If you have a space heater, always keep three feet clear around it. Buy space heaters that automatically shut off power in case the heater falls over. Turn off heaters when you leave the room or go to sleep. Keep kids away from heaters.

Prevent Bedroom Fires

Keep bedroom doors closed at night. A door provides some barrier from the smoke and fire. Never open doors that are hot.

Replace any mattresses made before 2007. Mattresses manufactured on or after July 1, 2007 must meeet the U.S. Consumer Product Safety Commission's (CPSC) flammability standard which is designed to reduce the severity of mattress fires. "That will give consumers valuable time to escape their homes if there's a fire and it will save lives," said CPSC Acting Chairman Nancy Nord. The CPSC estimates that, once fully effective, the new standard will prevent as many as 270 deaths and 1,330 injuries every year. When shopping for a new mattress or mattress set, look for a label on the mattress that says it meets the federal flammability requirement and make sure it says whether the mattress is intended to be sold alone or with a box spring.

And remember: Don't smoke in bed. Don’t use curling irons or hotplates in the bedroom. Don't run electrical cords under your bed.

Protect Your Country Home

Make sure fire trucks can get to your house. Create a driveway at least 12 feet wide with space to turn around. Make sure your home address is easy to read from the road.

Never use a blowtorch or other flame to thaw frozen pipes. Use only hot water or a hair dryer.

Don't burn waste in your yard. Call your local fire department on their non-emergency number for fire permit requirements and restricted burning times.

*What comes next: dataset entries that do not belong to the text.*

Calculated properties

ωB97M-V//PBE0-D3(BJ) run on the gas-phase reaction TeH(iBu) → TeH2 + Me2C=CH2 (remark: not checked against measurements; spin-contaminated) finished: HTS − H_reactants at 298 K, single step = 209.2 kJ mol⁻¹, ΔG‡ (298 K, 1 bar), one step = 198 kJ mol⁻¹, ΔG‡ (500 K, 1 bar), one step = 191 kJ mol⁻¹, ΔG‡ (700 K, 1 bar), one step = 185 kJ mol⁻¹
r2SCAN-D4//ωB97X-D3(BJ) run on protonolysis reaction Ga(CH3)3(g) + H2O2(g) → Ga(CH3)2(OOH)(g) + CH4(g) (remark: the same calculation in ωB97M-V missed its lab check on activation energies) finished: activation enthalpy at 298 K relative to the separated reactants on the singlet surface = 10.2 kJ mol⁻¹
PBE0-D3(BJ)//ωB97X-D3(BJ) run on gas-phase oxidative addition Rh(C2H4)Cp + CH4 → RhH(C2H4)(CH3)Cp (remark: the same calculation in ωB97M-V missed its lab check on activation energies) finished: activation enthalpy at 298 K relative to the separated reactants on the singlet surface = -7.0 kJ mol⁻¹
PBE0-D3(BJ) run on gas-phase reaction Hf(MeCp)2Me(OMe) + H2O → Hf(MeCp)2Me(OH) + MeOH (remark: not checked against measurements; the barrier from the reactants' complex may be much higher) finished: single-step enthalpy of the transition state relative to separated reactants at 298 K = 20.0 kJ mol⁻¹, entropy of the transition state relative to the separated reactants at 298 K and 1 bar, single step = -173 J/(mol K)
ωB97M(2)//PBE0-D3(BJ) run on gas-phase reaction Ge(vinyl)Cl3 → GeHCl3 + C2H2 (remark: not checked against measurements) finished: HTS − H_reactants at 298 K, single step = 408.7 kJ mol⁻¹
ωB97M(2)//PBE0-D3(BJ) run on gas-phase reaction SnMe3(OtBu) → SnMe3(OH) + Me2C=CH2 (remark: not checked against measurements) finished: HTS − H_reactants at 298 K, single step = 249.4 kJ mol⁻¹
PBE0-D3(BJ)//ωB97X-D3(BJ) run on gas-phase oxidative addition IrCp(CO) + H2O → IrHCp(OH)(CO) (remark: the same calculation in ωB97M-V missed its lab check on activation energies; strong spin-orbit coupling is left out) finished: enthalpy barrier at 298 K with respect to the free reactants on the triplet potential energy surface = 119.4 kJ mol⁻¹
ωB97M(2)//PBE0-D3(BJ) run on the gas-phase reaction RhCp(chd) + H2 → RhH(chd) + CpH, chd: 1,3-cyclohexadiene (remark: not checked against measurements; the saddle lies below the separated products; oxidative addition wasn't searched) finished: single-step enthalpy of the transition state relative to separated reactants at 298 K = 187.3 kJ mol⁻¹
r2SCAN-D4//PBE0-D3(BJ) run on gas-phase reaction GaMe2(NiPr2) → GaHMe2 + iPrN=CMe2 (remark: not checked against measurements) finished: HTS − H_reactants at 298 K, single step = 118.1 kJ mol⁻¹
PW6B95-D3(BJ)//ωB97X-D3(BJ) run on formation of NbF4 and SiH3F from NbF5 and SiH3 via gas-phase abstraction (remark: the same calculation in ωB97M-V missed its lab check on activation energies) finished: enthalpy barrier at 298 K with respect to the free reactants on the doublet potential energy surface = -9.1 kJ mol⁻¹
r2SCAN-D4//ωB97X-D3(BJ) run on the gas-phase reaction CoCp(CO)2 + SiH(NH2)3 → CoH(CO)2 + Si(NH2)3(cyclo[CHCHCHCHCH]), second reactant: a molecular model of a hydride on nitride; surface modeled: silicon nitride (remark: not checked against measurements; the saddle lies below the separated products; another of the model's groups binds in the highest saddle, which may lie too low; part of the path wasn't followed, so the barrier may be higher) finished: activation enthalpy at 298 K relative to the separated reactants on the singlet surface = 152.1 kJ mol⁻¹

Have an Escape Plan in Place for Tall Buildings

If you live on a top floor, you'll need to map two ways out. If the door is blocked by fire or heat, you should go to the window. In an urban area, you will likely have a fire escape. If one is not available, keep a portable escape ladder that can hook over the windowsill near the window or in the room.

Try to get below the fire or stay where you are. Most high-rise buildings are constructed to keep the fire in one apartment or area. One of the worst things to do is to go to the roof. First, in many buildings, the doors to the roof are locked and cannot be opened without a key. Second, heat rises and the stairwell acts like a chimney, providing a pathway for the heat and smoke. Third, unlike on television, there is no helicopter coming to save you. If you get to the roof and it is out of the reach of a fire department ladder or an attached building, you will have to go back down the stairs you just went up.

Protect Your Home During the Holidays

Keep your Christmas tree far from heating sources. Don’t put trees anywhere near furnaces, fireplaces, or vents. Heat will dry out your tree and make it more likely to catch fire. Also, do not burn Christmas tree branches or needles in your fireplace or wood stove. Immediately remove your Christmas tree from your home as soon as it becomes dry. Take it to a recycling center or have it collected by a community service.

Check all lights. Examine holiday lights for worn-out wires that are bare, coming apart, have many bends or twists, have gaps in the insulation, or have cracked sockets. Carmody once worked a fire that was caused by a short on a set of lights on a Christmas tree. “The tree was on the first floor near the stairs and trapped the family on the second floor,” he said. Five people died.

Don't overload your outlets and extension cords. Connect lights to an extension cord before plugging the cord into the outlet.

Never go to sleep or leave home with candles burning.